GaussianProcessRegression

Purpose

The goal of the driver is to build up a regression model of a function f: \mathcal{X} \rightarrow \mathbb{R} with respect to variations of a parameter vector \mathbf{p}\in\mathcal{X}\subset\mathbb{R}^d. The search domain \mathcal{X} is bounded by box constraints l_i\leq p_i \leq u_i for 1\leq i\leq d and may be subject to several constraints c_j: \mathbb{R}^d \rightarrow \mathbb{R} such that \mathbf{p} \in \mathcal{X} only if c_j(\mathbf{p}) \leq 0 (see jcmwave_optimizer_create_study()). To this end the driver performs a Gaussian process regression.

The regression model allows to to make predictions (study.predict()), determine the positions and widths of local minima (study.get_minima()), or compute averages of the objective function for parameter values with a given random distribution (study.get_statistics()).

Usage Example

addpath(fullfile(getenv('JCMROOT'), 'ThirdPartySupport', 'Matlab'));
client = jcmwave_optimizer_client();

% Definition of the search domain
domain = {
    struct('name','x1', 'type','continuous', 'domain',[-pi,pi]),...
    struct('name','x2', 'type','continuous', 'domain',[-pi,pi]),...
    struct('name','x3', 'type','continuous', 'domain',[-pi,pi]),...
};

% Creation of the study object with study_id 'example'
study = client.create_study('domain',domain,  ...
                'driver','GaussianProcessRegression',...
                'name','GaussianProcessRegression example', ...
                'study_id','GaussianProcessRegression_example');

% Definition of the objective function (Ishigami function)
a = 7; b = 0.1; %parameters of the Ishigami function
function obs = objective(sample)
  pause(1.0) %makes objective expensive
  obs = study.new_observation();
  x1 = sample.x1;
  x2 = sample.x2;
  x3 = sample.x3;
  obs = obs.add(sin(x1)+ a*sin(x2)^2 + b*x3^4*sin(x1));
  %derivative w.r.t. x1, x2, x3
  obs.add(cos(x1) + b*x3^4*cos(x1), 'x1');
  obs.add(2*a*sin(x2)*cos(x2), 'x2');
  obs.add(4*b*x3^3*sin(x1), 'x3');

end

% Set study parameters
study.set_parameters('max_iter', 150);

% Run the study
while(not(study.is_done))

※ ※ ※

### EXERCISE GOAL
According to the page on the GaussianProcessRegression driver, which function is called to determine the positions and widths of local minima?

### EXERCISE DATA
※ ※ ※

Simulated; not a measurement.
{"step": "CH2NH* → CH2* + NH*", "face": "NiSi₂(111)", "about": "Part of a network of reactions for the thermal atomic layer deposition of NiSi2 on itself. The slab was cut from the crystal at rev-vdW-DF2's lattice (a = 5.437 Å), and is 10.9 Å thick, with its lowest 50% of atoms held and Si outermost. In rev-vdW-DF2 it had the lowest surface energy of 18 endings of 9 low-index faces that aren't polar, each in its smallest cell, at chemical potentials midway between those of the film's equilibria with its two neighbouring solids. In rev-vdW-DF2's tests of this slab with Cl, CO and an adatom, a finer k-mesh than the energies' moved an energy of adsorption by up to 0.02 eV (2.5%), a wider cell (where the site was the same) by 0.009 eV (1.1%), and more held layers by 0.01 eV (1.2%), where the percentages are of those energies' mean size.", "method": "Plane-wave PAW DFT in our DFT code. rev-vdW-DF2 made the structures and vibrations, from starts that learned potentials proposed, and r²SCAN+rVV10, optB88-vdW and RPBE are single points on those structures. optB88-vdW is close kin to rev-vdW-DF2, so their agreement shows little, and RPBE has no dispersion, so it binds large fragments too weakly. A star marks what is adsorbed. Each fragment is alone in its cell on a clean face, where a film that grows is crowded and rough. Energies are electronic, with no zero-point energy unless they say so. The slab is Ni36Si72, with its lowest 54 atoms held, in a cell of 1.15 nm² by 27.5 Å, with a dipole correction. Its k-mesh is 2×2 shifted for structures and 3×3 shifted for energies, which are extrapolated from a Gaussian smearing of 0.2 eV. Each energy had a search for lower electronic states. rev-vdW-DF2's also tested for a magnet, and the other methods have spin only where it found one. Reactants and products are each at their lowest found, and apart, from runs that aren't among those timed here. Free molecules and solids were relaxed in rev-vdW-DF2 too, in cells and meshes of their own, and each method has one cutoff for them and the slab. Atoms count as bonded within 1.22 times the sum of their covalent radii plus 0.1 Å, and hollows of different stacking aren't told apart.", "search": "The learned potential PET-MAD began 18 scans and 40 guesses with the bonds half made, and refined the lowest, which it also tried at 24 other places. Another learned potential climbed from 32 copies of the lowest tops. DFT tried 3 of the lowest paths, and a lower one may exist. Moves between sites and conformers are taken to be faster than the step. One calculator jumped between all these structures, which is the likely cause of any warning on its trajectory's energy.", "known_errors": ["Against 15 barriers of small molecules on Ru, Rh, Ir and NiAl, derived from measurements (three are those of functionals that match molecular beams, one of them RPBE), the mean absolute error was 0.41 eV (46% of the mean size) in rev-vdW-DF2, 0.50 (55%) in r²SCAN+rVV10, 0.35 (39%) in optB88-vdW and 0.16 (18%) in RPBE. On average rev-vdW-DF2 put the 7 from the gas 0.56 eV (77%) too low, the 5 splittings on the surface 0.29 eV (31%) too low and the 3 recombinations 0.28 eV (22%) too high. In rev-vdW-DF2, 29 differences between them of over 0.2 eV (0.87 on average) were 58% off, and 86% had the right sign. So rev-vdW-DF2 missed our pass mark (0.2 eV and 25%, with differences under 50% off and 85% right in sign). RPBE met it. Trends between faces are barely tested. No measured case had a halogen, a precursor or a large ligand, or was on Mo or a silicide.", "A random 162 steps were searched again on PET-MAD alone, about three times as hard and from another seed. In rev-vdW-DF2 its top was over 0.1 eV lower (about 14% of a typical barrier) in 24, and that much higher in 11. Only 10 of the lower ones were converged saddles that lead to the products, and those were at most 0.5 eV lower.", "As a test of the program alone, VASP made r²SCAN+rVV10 single points on the same structures for 83 steps of smaller fragments without spin. Its barriers differed from our DFT code's by a mean 0.003 eV (0.5% of their mean size), and by at most 0.01."], "outcome": "The top is a saddle that was converged on DFT's forces, with a negative curvature along its mode. DFT relaxations from its two sides gave the structures before and after it.", "top_above_the_reactants_eV": {"rev-vdW-DF2": 1.55, "r²SCAN+rVV10": 1.56, "optB88-vdW": 1.53, "RPBE": 1.61, "range": "0.08 eV, 5% of their mean size (0.03 eV without RPBE)"}, "top_above_the_free_molecule_eV": {"rev-vdW-DF2": 0.13, "r²SCAN+rVV10": -0.01, "optB88-vdW": 0.09, "RPBE": 0.82, "range": "0.83 eV, 316% of their mean size (0.14 eV without RPBE)", "signs": "too near zero to tell"}, "reaction_energy_eV": {"rev-vdW-DF2": 0.48, "r²SCAN+rVV10": 0.6, "optB88-vdW": 0.44, "RPBE": 0.59, "range": "0.16 eV, 30% of their mean size (0.16 eV without RPBE)", "signs": "agree"}, "rates": {"about": "By transition-state theory, at kT/h over the highest in free energy of the top and the two sides, with no tunnelling, diffusion or count of equivalent paths. Where two fragments meet, a constant is per site, and is to be multiplied by both coverages. The adsorbate's atoms vibrate harmonically on a rigid slab, with imaginary modes and those under 50 cm⁻¹ raised to that, which understates the entropy of what is loosely bound.", "°C": [200, 300, 400], "forward": {"rev-vdW-DF2_zero_point_change_to_the_top_eV": -0.1, "rev-vdW-DF2_prefactor_over_the_top_at_300_°C_per_s": "1.0e+13", "log10_rate_constant_per_s": {"rev-vdW-DF2": [-2.5, 0.3, 2.2], "r²SCAN+rVV10": [-2.6, 0.2, 2.1], "optB88-vdW": [-2.3, 0.4, 2.3], "RPBE": [-3.2, -0.3, 1.7], "range": [0.9, 0.7, 0.6], "range_without_RPBE": [0.3, 0.2, 0.2]}}, "backward": {"rev-vdW-DF2_zero_point_change_to_the_top_eV": -0.03, "rev-vdW-DF2_prefactor_over_the_top_at_300_°C_per_s": "1.3e+13", "log10_rate_constant_per_s": {"rev-vdW-DF2": [2.0, 4.0, 5.4], "r²SCAN+rVV10": [3.2, 5.0, 6.2], "optB88-vdW": [1.7, 3.8, 5.2], "RPBE": [2.5, 4.4, 5.8], "range": [1.5, 1.2, 1.0], "range_without_RPBE": [1.5, 1.2, 1.0]}}, "from_the_gas": {"about": "Of an ideal gas that is trapped at every collision, and then either leaves or takes this step, on 15 sites a nm².", "collisions_per_site_and_s_at_10_Pa": [15000.0, 14000.0, 13000.0], "log10_chance_per_collision": {"rev-vdW-DF2": [-5.5, -5.2, -5.0], "r²SCAN+rVV10": [-4.1, -4.0, -3.9], "optB88-vdW": [-5.1, -4.9, -4.7], "RPBE": [-12.9, -11.3, -10.1], "range": [8.8, 7.3, 6.2], "range_without_RPBE": [1.4, 1.2, 1.1]}}}, "in_rev-vdW-DF2": {"apart": {"CH2NH*": "C to 1 Si; N to 1 Si", "CH2*": "C to 1 Ni and 1 Si", "NH*": "N to 1 Ni and 2 Si"}, "along_the_path": {"before": {"eV_against_the_top_on_the_structures_mesh": -1.45, "parting_C1–N4_Å": 1.49, "bonded": "C to 1 Si; N to 1 Ni and 1 Si"}, "top": {"eV_against_the_top_on_the_structures_mesh": 0.0, "parting_C1–N4_Å": 2.26, "bonded": "C to 1 Si; N to 1 Ni and 1 Si"}, "after": {"eV_against_the_top_on_the_structures_mesh": -0.21, "parting_C1–N4_Å": 2.63, "bonded": "C to 1 Ni and 1 Si; N to 1 Ni and 1 Si"}}, "at_the_top": {"bonds_to_the_slab_Å": {"C1–Si(s)": [1.82], "N4–Si(s)": [1.7], "N4–Ni(s)": [2.2]}, "own_bonds_Å": {"C1–H2": 1.09, "C1–H3": 1.09, "N4–H5": 1.03}, "bader_charge_e": -1.69, "bader_charges_e": {"C1": -0.77, "H2": 0.09, "H3": 0.06, "N4": -1.43, "H5": 0.36}, "work_function_eV": {"clean": 4.74, "with_it": 4.58}, "d_band_centre_of_the_bonded_atoms_when_clean_eV": -2.67, "largest_move_of_a_slab_atom_Å": 0.21, "wavenumbers_cm-1": "182i 154 174 212 514 590 657 690 755 803 881 1333 3023 3132 3365", "structure_Å": "C1 0.00 0.00 1.51; H2 -0.50 0.70 2.19; H3 0.72 -0.67 2.00; N4 1.25 1.87 1.33; H5 2.14 1.67 1.79; Si(s) -0.84 -0.51 -0.02; Ni(s) 1.17 0.66 -0.51; Si(s) 1.18 3.01 0.07"}}, "notes": ["No barrier was sought between the gas and its adsorbed state."], "run_times": ["a search for a fragment's poses with the learned potential PET-MAD (113 atoms): 218 s on 16 vCPUs (AMD EPYC).", "a search for a step's saddles with the learned potential PET-MAD (113 atoms): 1,104 s on 16 vCPUs (AMD EPYC).", "rev-vdW-DF2 search for a saddle and its ends in our DFT code, with the learned potential PET-MAD choosing the steps, 2 runs (113 atoms): 288 to 424 s each on 16 vCPUs (AMD EPYC).", "rev-vdW-DF2 relaxation of a slab in our DFT code (108 atoms): 33 s on 16 vCPUs (AMD EPYC).", "rev-vdW-DF2 single point on a slab in our DFT code, with a search for lower electronic states, 3 runs (108 to 113 atoms): 26 to 330 s each on 16 vCPUs (AMD EPYC).", "r²SCAN+rVV10 single point on a slab in our DFT code, with a search for lower electronic states, 2 runs (108 to 113 atoms): 128 to 146 s each on 16 vCPUs (AMD EPYC).", "optB88-vdW single point on a slab in our DFT code, with a search for lower electronic states, 2 runs (108 to 113 atoms): 47 to 253 s each on 16 vCPUs (AMD EPYC, Intel Xeon).", "RPBE single point on a slab in our DFT code, with a search for lower electronic states, 2 runs (108 to 113 atoms): 43 to 45 s each on 16 vCPUs (AMD EPYC).", "searches for saddles and their ends with a learned potential, and not DFT (113 atoms): 18 s on one shared H100.", "rev-vdW-DF2 force constants of an adsorbate by finite differences in our DFT code (113 atoms): 508 s on 16 vCPUs (AMD EPYC)."]}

※ ※ ※

### SOLUTION TO THE PROBLEM
The function is study.get_minima().